[openstack-dev] Bare-metal node scheduling

John Garbutt John.Garbutt at citrix.com
Mon Oct 8 13:21:50 UTC 2012


Interesting ideas.

> What we're doing is allowing the scheduler to choose a compute node
> based on the details of the individual bare-metal nodes available via the
> compute node. However, the compute node is still responsible for choosing
> which bare-metal node to provision.

While I don't like this approach, it could be used for Hypervisor pools.
We did wonder about this for XenServer pools.
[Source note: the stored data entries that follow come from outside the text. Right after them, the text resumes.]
{"formula": "ZnTe", "sg": "P6422", "case": "+0.75% uniaxial strain along [0001]", "xc": "LDA", "lowest Γ-point phonon frequency excluding acoustic modes (imaginary reported as negative) [cm⁻¹]": 35.75}
{"formula": "orthorhombic Mg2Cd2ZnTe5 (magnesium cadmium zinc telluride)", "sg": "Imm2", "xc": "PET-MAD-S 1.6 (machine-learned potential)", "lowest Γ-point phonon frequency excluding acoustic modes (imaginary reported as negative) [cm⁻¹]": 29.89, "directionally averaged lattice thermal conductivity κ_L at room temperature [W/(m·K)]": 5.298, "κ_l,avg (300 K, no isotope scattering) [W/(m·K)]": 5.426}
{"formula": "hexagonal Co-Cu compound CoCu", "sg": "P63/mmc", "xc": "MACE-MPA-0 (machine-learned potential)", "volume per atom [Å^3/atom]": 11.5}
{"formula": "orthorhombic Co-Ni-Ru compound Co2Ni3Ru3", "sg": "Immm", "xc": "LDA", "magnetic moment [μB per atom]": 0.33}
{"formula": "hexagonal TiZrWN3 (titanium zirconium tungsten nitride)", "sg": "P-6", "xc": "MS-B86bl", "volume per atom [Å^3/atom]": 10.7}
{"formula": "tetragonal W-Au-Ni compound WAuNi2", "sg": "I-4m2", "xc": "r2SCAN", "remark": "without LO-TO splitting", "top zone-centre optical mode [cm⁻¹]": 249}
{"formula": "orthorhombic HfZr2Co3Zn3In3", "sg": "Imm2", "xc": "r2SCAN", "E_form [eV per atom]": -0.17}
{"formula": "Mg2Y6Ga3Si", "sg": "I4mm", "xc": "PBEsol", "bulk modulus B_0 [GPa]": 61}
{"formula": "monoclinic CsRbK2Cd4As4", "sg": "C2/m", "xc": "optB88-vdW", "volume per atom [Å^3/atom]": 31.4}
{"formula": "monoclinic K2GaYO4 (potassium gallium yttrium oxide)", "sg": "P2/m", "xc": "LDA", "E_form [eV per atom]": -2.52}
{"formula": "monoclinic In2Sc3P5 (indium scandium phosphide)", "sg": "C2/m", "xc": "r2SCAN", "average distance between P and its 6 nearest neighbours [Å]": 2.705}
{"formula": "cubic Zr-Sn-Pt compound ZrSnPt6", "sg": "Fm-3m", "xc": "PBEsol", "aggregate compressional wave velocity V_P [km s⁻¹]": 4.489, "isotropic aggregate V_S [km s⁻¹]": 2.241, "Debye temperature derived from elastic moduli [K]": 296.9}
{"formula": "trigonal PtMo2S3Se3", "sg": "P3m1", "xc": "HSE06", "theoretical E_g [eV]": 0.00}
{"formula": "rhombohedral Ge3In2S6", "sg": "R3m", "case": "in the Ge3Bi2S6 lattice", "xc": "HSE06", "theoretical E_g [eV]": 0.00}
{"formula": "trigonal K2CuIrH6 (potassium copper iridium hydride)", "sg": "P-3m1", "case": "(0001) plane strained biaxially by -0.5%", "xc": "PBEsol", "theoretical E_g [eV]": 1.72}
{"formula": "NaLiZrF6", "sg": "P312", "xc": "r2SCAN", "volume per atom [Å^3/atom]": 12.3}
{"formula": "orthorhombic PbZn4Te5 (lead zinc telluride)", "sg": "Imm2", "case": "in the HgZn4Te5 lattice", "xc": "optB86b-vdW+U", "theoretical E_g (direct) [eV]": 1.583}
{"formula": "CsPO3", "sg": "Immm", "xc": "MACE-MPA-0+D3(BJ) (machine-learned potential)", "maximum phonon frequency at Γ (simulation cell) [cm⁻¹]": 1178}
{"formula": "tetragonal Mo4GaGe (molybdenum gallium germanide)", "sg": "P4/mmm", "xc": "r2SCAN", "theoretical E_g [eV]": 0.00}
{"formula": "monoclinic LaYSc2Au4Si4", "sg": "C2/m", "xc": "vdW-DF2", "E_form [eV per atom]": -0.61}
{"formula": "A15 V3Pt", "case": "(001) plane strained biaxially by +1.6%", "xc": "r2SCAN", "density of states within about 0.2 eV of the Fermi energy [states/eV per atom]": 1.386, "E(ε) − E(0) [meV/atom]": 10.06, "average in-plane stress (tensile positive) [GPa]": 7.199}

However, it just seemed too messy.
For example, when you want to live migrate between two members of the pool using nova.

> As for terminology, rather than the scheduler considering "nodes" I think
> "slots" would be less confusing.
> 
> You could imagine extending this scheme to other virt drivers to give
> providers the option of a much more simple and predictable scheduling
> strategy. You could configure a compute node to have e.g. 10 medium size
> "slots" and the scheduler would only ever schedule 10 medium size
> instances to that node. This could potentially be a way for providers to
> simplify their capacity planning.

This sounds like a good idea.

I have wondered about an alternative scheduler where each nova-compute node is configured with a supported set of flavours, and it reports to the scheduler how many of each flavour it still has the capacity to run (i.e. full-ish hypervisor reports: 4 tiny instances or 1 small instance, 0 large instances etc, but baremetal: 0 tiny, 3 small, 10 large, etc). That seems to unify the two cases.

For the above, I was thinking about GPU pass-through. You probably don't want to fill up a GPU pass-through enabled hypervisors with standard instances, unless there is no other option. So you could use the above information to write such a server. Once you have used the GPUs, you might want to fill up the server with tiny instances to maybe save on power.